Women enjoy it less, perhaps because it stars three unredeemable killers, or perhaps because there are barely any female characters (one woman spends her brief screen time getting slapped around by The Bad).
How I felt about it. The Good, the Bad, and the Ugly is unquestionably entertaining. And it has a highly memorable score. But what makes it a great film? Leone was confident from the commercial success of the prior two films in the Dollars trilogy, and the budget was substantially higher. The most appreciable change, however, is the presence of Eli Wallach, a comical figure despite his propensity for shooting straight and often with a handgun.
Wallach is more compelling here than Eastwood, because his character operates with complete selfishness, which makes him human. Eastwood in each Dollars movie, although to a lesser degree than in High Plains Drifter, seems otherworldly, a spirit sent here (whether from heaven or hell) to witness the death and suffering of others. And he'll dish out some of that death and suffering himself, when he feels that others deserve it.

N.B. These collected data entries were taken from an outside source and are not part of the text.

Learned estimates of DFT results for possibly hypothetical materials:

RbCdSbI6 (P312) by ML-r²SCAN+rVV10 → me* 0.8 m_0
Al3In3SbPS8 (P21/m) by ML-HSE → formation enthalpy -0.8 eV/atom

| formula | symmetry | case | functional | remark | result |
|---|---|---|---|---|---|
| NaLiPb2Br6 | R3 | - | ML-HSE06 | - | predicted band gap Eg 4.08 eV |
| MnBe4Tl6Te5Se3 | P321 | - | ML-HSE06 | - | clamped-ion dielectric permittivity ε(∞) 9.4 |
| GaSb0.3125As0.6875/ZnSe interface on In0.0625Al0.375Ga0.5625As(001) | - | - | ML-HSE06+SOC | this method failed a lab check | conduction band offset (ZnSe relative to GaAs0.6875Sb0.3125) 0.05 eV |
| Zn4(As2Se6)3 | C2/m | (001) face | ML-r²SCAN+rVV10 | - | surface energy γ 0.16 J m⁻² |
| Ag2HgSiTe4 | I-42m | (100) face | ML-r²SCAN+rVV10 | - | surface energy γ 0.41 J m⁻² |
| Sc3Al2GaSi3O15 | P-1 | neutral gallium-site vacancy, Ga-rich chemical potentials | ML-r2SCAN | - | defect formation enthalpy ΔHf 9.59 eV |
| V6CoIr | Pm-3 | (321) face | ML-r2SCAN | - | surface energy γ 3.23 J m⁻² |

Angel Eyes is merely cruel, a man who relishes the moment when his victim realizes that he is certain to die, or at least suffer extreme pain. He surrounds himself with men who are equally ruthless, such as Corporal Wallace (Mario Brega), who might even be more sadistic than Angel Eyes himself. But I don't think so.
Angel Eyes sees the world differently than either Tuco or Blondie. Take the Civil War, for example. Tuco or Blondie commiserate with Captain Harper (Antonio Molino Rojo, dubbed by an unknown deep-voiced actor), who wants to stop the slaughter of soldiers by removing its provocation, a strategic bridge. Tuco and Blondie look for an excuse to blow up the bridge, and make sure it is accomplished in time for Harper to appreciate. But if Angel Eyes were there and in charge, he would keep the soldiers battling until they were all dead or wounded.